- **Exercise set**
#1 List the three mistakes that, according to the text on problems with Chinese suppliers, led to the situation in the first case.
#2 Using the text on problems with Chinese suppliers, answer these questions briefly.
(a) In the first case, what did the supplier say the extra payment would help them settle?
(b) In the second case, what share of the products was found to be defective?
(c) In the third case, which two packaging items are named as things you especially need to see?

- **Selected excerpt**
_ _ _ _
Our clients sometimes come to us with problems and disputes with Chinese suppliers. We provide advice for them and others in a similar situation and bring awareness to common problems so they can be avoided in the first place where possible.
Here we’ll give a taste of the top 10 cases from the past years that are worth revisiting and the advice available, as well as the links for you to read detailed advice for each…
1. If your supplier refuses to ship the goods you paid for.
Paying in advance for your products and never receiving them is a frightening situation to kick off and one that most importers worry about. In this case, our customer had paid a large downpayment for their products to be manufactured by a Chinese supplier, but after over a year, the supplier was still making excuses and not shipping anything and eventually stopped responding.
The supplier told us that the goods were ready but no inspection was possible until the customer had paid more to help them settle a debt to their raw materials supplier as then access would be allowed. As we could not confirm the situation on the ground and the story sounded suspicious there was no choice but to advise the customer to take legal action in China to attempt to recover some kind of costs.
Some mistakes were made leading to this situation:
- The customer paid 70% upfront as a downpayment – this is too high.
- They paid into the supplier’s Hong Kong bank account which may not even be connected to the company in China.
- They did not have a signed manufacturing contract with the supplier outlining responsibilities and expectations.
We provide the full story in more detail and some important advice on how YOU can avoid the same fate and protect yourself here on sofeast.com.
2. If your manufacturer tries to force you to accept poor quality that you’re uncomfortable with…
Sometimes your Chinese supplier will try to strongarm you into accepting products that fall below your stated quality standard. In this case, when the quality of the products was found to be well below par with more than 10% being defective, the manufacturer came up with a poor excuse to ‘stop production entirely.’ This was basically a power move to force the worried customer, who really needed the products quickly to fulfill their own orders, to accept them regardless.
We provide some tips on avoiding this scenario, such as using an enforceable manufacturing contract, more clearly defining the quality standard, negotiating better payment terms, and more.
Read the blog post in full here.
3. What if the supplier has failed to prepare export packaging of your products for your scheduled quality inspection?
In an ideal world, if your supplier knows that your quality inspectors are coming in to inspect the packaged goods that are ready for shipping, they will prepare the pallets ahead of time so they’re, quite literally, ship-shape. However, if this doesn’t happen, it means that you will not see the state the packages are in and be able to confirm that they will provide appropriate protection (especially as you need to see the plastic wrapping, straps, etc).
_ _ _ _
- **Input data**
LuScTi2O7 (space group C2); SevenNet-0+D3(BJ) (machine-learned potential); shear sound speed (polycrystalline) 2.951 km/s; Debye temperature (elastic) 414.0 K
BaCaCdAs2 (space group Cmc21); GGA-PBEsol; shear sound speed (polycrystalline) 2.334 km/s; Debye temperature (elastic) 255.6 K
BAl4As4Sb (space group Imm2, #44); GGA-PBEsol; shear sound speed (polycrystalline) 3.130 km/s; Debye temperature (elastic) 370.2 K
NbCr3 (space group Immm); HSE; shear sound speed (polycrystalline) 3.443 km/s; Debye temperature (elastic) 490.6 K
Ga4As2BiP (space group I-4, #82); PET-OMAD-S (machine-learned potential); shear sound speed (polycrystalline) 2.413 km/s; Debye temperature (elastic) 277.2 K
Sr6SiGeO2 (space group Imm2, #44); GGA-PBEsol; shear sound speed (polycrystalline) 2.370 km/s; Debye temperature (elastic) 269.5 K
Hf2HgZnLa2As6 (space group Pm, #6); GGA-PBEsol; shear sound speed (polycrystalline) 2.207 km/s; Debye temperature (elastic) 259.3 K
BaAsPN4 (space group Cc, #9); GGA-PBEsol; shear sound speed (polycrystalline) 3.394 km/s; Debye temperature (elastic) 463.7 K
ordered TiSi0.25Ge0.75 (space group Cm, #8); PET-MAD-S 1.6 (machine-learned potential); shear sound speed (polycrystalline) 3.494 km/s; Debye temperature (elastic) 461.6 K
Ru2CaS2O4 (space group C2, #5); MACE-MPA-0 (machine-learned potential) (remark: doubtful: it relaxed to a cell whose proportions differ from the given one's by over 8%); shear sound speed (polycrystalline) 2.574 km/s; Debye temperature (elastic) 346.2 K
SnCaSr2Se4 (space group P2/m, #10); GGA-PBEsol; shear sound speed (polycrystalline) 2.446 km/s; Debye temperature (elastic) 266.3 K
AlZn2AgS2O2 (space group Fmm2, #42); SevenNet-l3i5+D3(BJ) (machine-learned potential); shear sound speed (polycrystalline) 2.153 km/s; Debye temperature (elastic) 287.8 K
Al6GaP4As3 (space group R3m, #160); GGA-PBEsol; shear sound speed (polycrystalline) 3.685 km/s; Debye temperature (elastic) 439.6 K
CoNbTi4 (space group P4/mmm, #123); HSE; shear sound speed (polycrystalline) 3.134 km/s; Debye temperature (elastic) 412.5 K
AlInB2Sb4 (space group Pmm2, #25); GGA-PBEsol; shear sound speed (polycrystalline) 2.509 km/s; Debye temperature (elastic) 287.5 K
Cd2HfSnO6 (space group R3); MACE-MPA-0 (machine-learned potential); shear sound speed (polycrystalline) 3.039 km/s; Debye temperature (elastic) 430.9 K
_ _ _ _
- **Solution list**
#1
- The customer paid 70% upfront as a downpayment, which was too high.
- They paid into the supplier's Hong Kong bank account, which may not even be connected to the company in China.
- They did not have a signed manufacturing contract with the supplier outlining responsibilities and expectations.

#2
(a) A debt to their raw materials supplier.
(b) More than 10%.
(c) The plastic wrapping and the straps.